What do the Edinburg Boys & Girls Club, the Edinburg Chamber of Commerce, the Laurie P. Andrews PAWS Center, and the Museum of South Texas History have in common? Besides all being nonprofit organizations based in Edinburg, they all have been major recipients of funding from the behind-the-scenes nonprofit organization the Edinburg Foundation.

Nowadays, most cities have an official economic development entity that promotes a city’s interests, but 50 years ago, none existed, at least not in the Rio Grande Valley. In June 1968, a group of civic-minded citizens came together to entice Joe Haggar Jr., to locate a Haggar Manufacturing plant in Edinburg. They succeeded, and so began decades of support for business development and nonprofit organizations in Edinburg. Because it won’t be around much longer, I wanted to cover just some of what this nonprofit powerhouse has accomplished in its 50 years in existence:

Five Edinburg businessmen, Ralph Alexander, Dan Newey, Don Borah, Ernest Johnson, and W.W. Curl, had the vision to form the Edinburg Foundation to create jobs for the city, with members having one vote for each $100 they contributed. Their goal was three-fold: to purchase, subdivide, sell or lease property; to build or repair buildings for the use of manufacturing, industrial, or other enterprise in Edinburg; and to accumulate and lend money for those purposes.

After their success in bringing Haggar to town, they developed the first industrial park within the city, which was later sold to the Edinburg Economic Development Corporation.

A decade ago, the foundation board’s focus changed to helping local nonprofits with the construction and repair of buildings and improvements. Longtime foundation member Robert Gandy III helmed the shift of the organization from industrial to nonprofit support. More than that, he had the vision to develop an entirely new subdivision on land the foundation owned in north Edinburg, starting with the Edinburg Boys & Girls Club of RGV Legacy Center.

Rather than remodeling the club’s inadequate El Tulle location, Gandy set his sights on building a first-class new center with plenty of land for sports fields and enlisted the help of Cullen Looney and other community leaders. With the foundation helping to procure the land and finance the building, the new club opened in 2010, followed soon after by the opening of an IDEA Public School that would share the center’s sports fields during the day.

In the meantime, the foundation was also offering sizeable matching grants to help maintain the historic buildings that house the Edinburg Chamber and MOSTH, both of which needed extensive updating to continue their missions.
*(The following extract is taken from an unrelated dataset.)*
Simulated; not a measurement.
{"material": "P4/mmm FePt(101) on I4/mmm ZrH₂(101)", "family": "joints between two conductors", "design": {"substrate": "ZrH2", "film": "FePt", "fit": 1}, "method": "One abrupt interface between two stoichiometric slabs in vacuum, at 0 K, with the film strained to the substrate. Indices are on the axes of each space group's standard setting. Each crystal was relaxed beforehand in r²SCAN+rVV10 in VASP. The learned potential PET-MAD ranked its faces and endings, and with D3 chose the arrangement, and but for magnetic metals and some other magnets set the film's thinning and inner displacements and each slab's far face, which DFT holds as they are. r²SCAN+rVV10 in our DFT code (PAW, 480 eV, dipole correction) relaxed up to 6 Å on each side of the interface, and the same atoms of each slab alone, for up to three pairs of endings. The values are those of the pair with the highest work of separation less the cost of its two cuts, which is the potential's less what the bare slabs gain in DFT.", "check_against_measurements": {"summary": "The works were compared with published values for 30 pairs. The 6 pairs of solid elements, whose values rest on estimated surface energies, were 0.27 J/m² off (root mean square), but the 24 of a metal on a carbide, nitride or boride, mostly measured as liquid drops and then raised by 28% (the median by which the solid metals' calculated surface energies exceed their liquids' measured surface tensions), were 1.3 J/m² too high on average, and their differences hardly beat predicting none (1.15 against 1.26 J/m²). The work functions of 41 faces, nearly all of elements, were 0.31 eV off, and 0.11 eV too low on average. Works between other compounds, and the distance, are unchecked. About a fifth of the library was added after this comparison: most of its magnets, ordered alloys and semimetals, every crystal of over 24 atoms, and those with Pr, Nd or a noble gas.", "properties": {"work of separation": {"bar": "missed, with an error in a change of 1.18 J/m², against a bar of 0.45 and 1.44 for predicting no change", "least_change_taken_as_resolved": "1.45 J/m²"}, "contact potential": {"bar": "missed, with an error in a change of 0.41 eV, against a bar of 0.30 and 0.82 for predicting no change", "least_change_taken_as_resolved": "0.45 eV"}}}, "warnings": ["Nothing tests how far the two crystals would react in time, or whether this interface could be grown. Other faces, endings or oxygen contents can give very different values."], "substrate": {"formula": "ZrH2", "space_group": "I4/mmm", "lattice_lengths_A": [3.508, 3.508, 4.443], "face": "(101)", "cells_in_the_ending": 1, "outer_planes_before_relaxing": "H, Zr at 0.7 Å, H at 1.4 Å, H at 2.8 Å", "on_the_relaxed_bare_face": "each element's outermost atom lies at a depth of 0.0 Å for H and 0.9 Å for Zr", "bare_work_function_eV": 3.81}, "film": {"formula": "FePt", "space_group": "P4/mmm", "lattice_lengths_A": [2.727, 2.727, 3.709], "face": "(101)", "cells_in_the_ending": 1, "outer_planes_before_relaxing": "FePt, FePt at 2.2 Å", "on_the_relaxed_bare_face": "each element's outermost atom lies at a depth of 0.0 Å for Fe and 0.3 Å for Pt", "note": "The lattice lengths are the unstrained crystal's, and the bare levels the strained film's.", "bare_work_function_eV": 4.77}, "fit": "4 cells of FePt(101) on 5 of ZrH₂(101), with [010] along [10-1], in 49.6 Å² and 108 atoms; the film is strained by +3.8% and −4.8% in the plane and +0.5% along its normal", "values": {"work_of_separation_J_per_m2": 2.83, "shortest_distance_across_A": 1.93, "contact_potential_eV": 0.95}, "standard_errors": {}, "definitions": {"work_of_separation_J_per_m2": "The energy to part the interface into two relaxed slabs, with the film still strained.", "shortest_distance_across_A": "The shortest distance between an atom of the substrate and one of the film.", "contact_potential_eV": "The film's work function less the substrate's, on the bare faces that join."}, "search": ["the learned potential PET-MAD, with D3's dispersion, relaxed 32 placings, and has a work of separation of 3.29 J/m² for this one", "ZrH₂ ends, before relaxing and in one cell of its face, in H, Zr at 0.7 Å, H at 1.4 Å, H at 2.8 Å", "FePt ends, before relaxing and in one cell of its face, in FePt, FePt at 2.2 Å", "FePt's (101) is (111) on the fcc-like axes that are often used for it", "the potential has no spin, and was given Cr in place of Fe", "in the search, ferromagnetic FePt kept its bulk's structure throughout"], "other_endings": [], "bonding": "shortest distance across 1.93 Å (Fe–H, the film's atom first); contacts within 1.17 times their covalent radii and 0.7 Å of both atoms' shortest: Pt–Zr 16.1 per nm² at 2.65–3.19 Å, Fe–Zr 2.0 per nm² at 2.69 Å", "structure": {"cell_A": [[-4.812, 2.982, 0.0], [-7.026, -5.964, 0.0], [0.0, 0.0, 35.84]], "symbols": "H Zr H H Zr H H Zr H H Zr H H Zr H H Zr H H Zr H H Zr H H Zr H H Zr H H Zr H H Zr H H Zr H H Zr H H Zr H H Zr H H Zr H H Zr H H Zr H H Zr H Fe Pt Fe Pt Fe Pt Fe Pt Fe Pt Fe Pt Fe Pt Fe Pt Fe Pt Fe Pt Fe Pt Fe Pt Fe Pt Fe Pt Fe Pt Fe Pt Fe Pt Fe Pt Fe Pt Fe Pt Fe Pt Fe Pt Fe Pt Fe Pt", "substrate_atoms": 60, "positions_from_the_learned_potential_A": [[-7.58, -1.49, 6.54], [-4.4, -3.47, 7.4], [-6.08, -2.43, 8.06], [-4.62, -3.33, 9.43], [-6.3, -2.29, 10.19], [-7.96, -1.26, 10.87], [-6.45, -2.2, 12.25], [-8.12, -1.17, 12.91], [-4.93, -3.14, 13.63], [-8.16, -1.14, 15.01], [-8.33, -3.08, 15.77], [-6.7, -2.06, 16.49], [-4.25, -1.49, 6.54], [-5.88, -0.49, 7.4], [-7.56, 0.55, 8.06], [-6.11, -0.35, 9.43], [-2.97, -2.29, 10.19], [-4.63, -1.26, 10.87], [-3.12, -2.19, 12.25], [-4.78, -1.17, 12.93], [-6.44, -0.14, 13.64], [-4.9, -1.13, 15.0], [-5.06, -3.08, 15.8], [-3.34, -2.12, 15.91], [-5.73, 1.49, 6.54], [-2.55, -0.49, 7.4], [-4.23, 0.55, 8.06], [-2.78, -0.35, 9.43], [-4.45, 0.69, 10.19], [-6.11, 1.72, 10.87], [-4.6, 0.78, 12.26], [-1.44, -1.17, 12.93], [-3.09, -0.16, 13.65], [-1.52, -1.13, 15.02], [-6.49, -0.13, 15.77], [-4.74, 1.07, 16.56], [-9.43, -4.48, 6.54], [-4.03, 2.5, 7.4], [-0.9, 0.55, 8.06], [-4.26, 2.63, 9.43], [-1.12, 0.69, 10.19], [-2.78, 1.72, 10.87], [-1.27, 0.78, 12.26], [-2.93, 1.8, 12.94], [-11.59, -3.13, 13.65], [-3.02, 1.83, 15.03], [-3.22, -0.15, 15.81], [-1.59, 0.77, 16.55], [-6.1, -4.48, 6.54], [-7.73, -3.47, 7.4], [-9.41, -2.43, 8.06], [-7.95, -3.33, 9.43], [-9.63, -2.29, 10.19], [-6.48, -4.24, 10.87], [-9.79, -2.2, 12.26], [-6.63, -4.15, 12.92], [-8.29, -3.13, 13.63], [-6.74, -4.08, 14.99], [-11.68, -3.05, 15.78], [-9.98, -2.06, 15.88], [-8.56, -4.84, 29.3], [-6.2, -3.72, 29.3], [-7.75, -3.53, 27.1], [-0.68, -0.18, 27.1], [-6.94, -2.22, 24.89], [-6.89, -4.83, 24.89], [-8.44, -4.64, 22.68], [-6.08, -3.53, 22.68], [-7.63, -3.34, 20.47], [-0.56, 0.02, 20.47], [-2.1, 0.21, 18.26], [-6.77, -4.64, 18.26], [-10.97, -3.35, 29.3], [-8.61, -2.23, 29.3], [-10.16, -2.04, 27.1], [-3.08, 1.31, 27.1], [-4.53, -3.72, 24.89], [-9.3, -3.34, 24.89], [-10.85, -3.15, 22.68], [-8.49, -2.03, 22.68], [-10.03, -1.85, 20.47], [-2.96, 1.51, 20.47], [-4.51, 1.7, 18.26], [-9.18, -3.15, 18.26], [-3.85, -2.6, 29.3], [-6.3, 1.5, 29.3], [-3.03, -1.3, 27.1], [-7.8, -0.92, 27.1], [-2.22, 0.01, 24.89], [-6.99, 0.38, 24.89], [-3.72, -2.41, 22.68], [-6.18, 1.69, 22.68], [-2.91, -1.1, 20.47], [-7.68, -0.73, 20.47], [-4.41, -3.52, 18.26], [-6.87, 0.58, 18.26], [-6.25, -1.11, 29.3], [-3.89, 0.01, 29.3], [-5.44, 0.19, 27.1], [-5.39, -2.41, 27.1], [-4.63, 1.5, 24.89], [-4.58, -1.11, 24.89], [-6.13, -0.92, 22.68], [-3.77, 0.2, 22.68], [-5.32, 0.39, 20.47], [-5.27, -2.22, 20.47], [-6.82, -2.03, 18.26], [-4.46, -0.91, 18.26]], "relaxed_positions_A": [[-7.58, -1.49, 6.54], [-4.4, -3.47, 7.4], [-6.08, -2.43, 8.06], [-4.62, -3.33, 9.43], [-6.3, -2.29, 10.19], [-7.96, -1.26, 10.87], [-6.51, -2.16, 12.25], [-8.19, -1.12, 12.95], [-5.0, -3.1, 13.68], [-8.23, -1.09, 15.06], [-8.39, -3.06, 15.8], [-6.79, -2.0, 16.43], [-4.25, -1.49, 6.54], [-5.88, -0.49, 7.4], [-7.56, 0.55, 8.06], [-6.11, -0.35, 9.43], [-2.97, -2.29, 10.19], [-4.63, -1.26, 10.87], [-3.17, -2.16, 12.26], [-4.86, -1.13, 12.95], [-6.51, -0.1, 13.68], [-4.97, -1.11, 15.0], [-5.13, -3.03, 15.85], [-3.4, -2.08, 15.94], [-5.73, 1.49, 6.54], [-2.55, -0.49, 7.4], [-4.23, 0.55, 8.06], [-2.78, -0.35, 9.43], [-4.45, 0.69, 10.19], [-6.11, 1.72, 10.87], [-4.64, 0.81, 12.24], [-1.51, -1.14, 12.95], [-3.16, -0.13, 13.64], [-1.59, -1.08, 15.04], [-6.53, -0.08, 15.85], [-4.83, 1.07, 16.37], [-9.43, -4.48, 6.54], [-4.03, 2.5, 7.4], [-0.9, 0.55, 8.06], [-4.26, 2.63, 9.43], [-1.12, 0.69, 10.19], [-2.78, 1.72, 10.87], [-1.32, 0.8, 12.25], [-2.99, 1.85, 12.94], [-11.65, -3.09, 13.64], [-3.08, 1.89, 15.03], [-3.3, -0.09, 15.77], [-1.64, 0.86, 16.36], [-6.1, -4.48, 6.54], [-7.73, -3.47, 7.4], [-9.41, -2.43, 8.06], [-7.95, -3.33, 9.43], [-9.63, -2.29, 10.19], [-6.48, -4.24, 10.87], [-9.83, -2.17, 12.25], [-6.7, -4.1, 12.94], [-8.35, -3.08, 13.65], [-6.78, -4.03, 14.99], [-11.75, -3.0, 15.77], [-10.03, -2.02, 15.87], [-8.73, -4.85, 29.34], [-6.38, -3.73, 29.34], [-7.92, -3.54, 27.13], [-0.85, -0.19, 27.13], [-7.11, -2.23, 24.92], [-7.06, -4.84, 24.92], [-8.54, -4.56, 22.65], [-6.2, -3.44, 22.74], [-7.77, -3.27, 20.47], [-0.68, 0.08, 20.43], [-2.13, 0.33, 18.27], [-6.81, -4.47, 18.14], [-11.14, -3.36, 29.34], [-8.78, -2.24, 29.34], [-10.33, -2.05, 27.13], [-3.26, 1.3, 27.13], [-4.71, -3.72, 24.92], [-9.47, -3.35, 24.92], [-10.96, -3.06, 22.64], [-8.61, -1.96, 22.74], [-10.18, -1.79, 20.55], [-3.1, 1.55, 20.5], [-4.59, 1.7, 18.3], [-9.34, -3.05, 18.28], [-4.02, -2.61, 29.34], [-6.47, 1.49, 29.34], [-3.21, -1.3, 27.13], [-7.97, -0.93, 27.13], [-2.4, 0.0, 24.92], [-7.16, 0.38, 24.92], [-3.84, -2.31, 22.68], [-6.29, 1.77, 22.72], [-3.1, -1.02, 20.58], [-7.78, -0.64, 20.54], [-4.43, -3.49, 18.4], [-6.97, 0.8, 18.35], [-6.42, -1.12, 29.34], [-4.07, -0.0, 29.34], [-5.61, 0.19, 27.13], [-5.57, -2.42, 27.13], [-4.8, 1.49, 24.92], [-4.76, -1.11, 24.92], [-6.23, -0.83, 22.69], [-3.89, 0.3, 22.76], [-5.42, 0.43, 20.48], [-5.41, -2.16, 20.49], [-6.95, -1.93, 18.35], [-4.63, -0.91, 18.12]], "largest_force_eV_per_A": 0.051}, "run_times": ["structure search with the learned potential PET-MAD and D3 (108 atoms): 121 s on 16 vCPUs (Intel Xeon).", "r²SCAN+rVV10 relaxation of a slab in our DFT code, 3 runs (48 to 108 atoms): 29 to 1,005 s each on 16 vCPUs (AMD EPYC).", "r²SCAN+rVV10 single point of a slab in our DFT code, 3 runs (48 to 108 atoms): 27 to 327 s each on 16 vCPUs (AMD EPYC)."]}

In 2013, the Edinburg Foundation offered a significant donation of affordable land and money to help with the creation of the PAWS Center on the same campus. Current Edinburg Foundation President Byron Jay Lewis also helped negotiate the rights for an electric transmission pole on PAWS land to offset the cost of the land. In April 2016, PAWS opened its doors, offering Hidalgo County’s stray animals a state-of-the-art no-kill sanctuary, complete with city-funded dog parks.

When the campus that now houses Legacy, IDEA, and PAWS was first envisioned, it seemed remote, but city developments, like La Sienna and the upcoming Resaca Market, have continued to spread further north, making Gandy’s vision for this land even more visionary.

The foundation currently has grants in place to help maintain the Legacy Center, the Edinburg Chamber, MOSTH, and PAWS. They also just funded a two-to-one matching grant to completely retire the debt on the PAWS building by year’s end, bringing their total contribution to that organization to more than $1 million. In the past 10 years alone, the Edinburg Foundation has awarded more than $10 million to Edinburg nonprofits — amazing considering its inauspicious beginnings.

Once those grants are completed and funded, the foundation will close up shop, but the true legacy of its founders and board members through the years will continue in the buildings it helped fund and the people who depend on those buildings. Even though most of their contributions were made without much fanfare, these civic leaders deserve our thanks for all they did to better the Edinburg community, past, present, and future.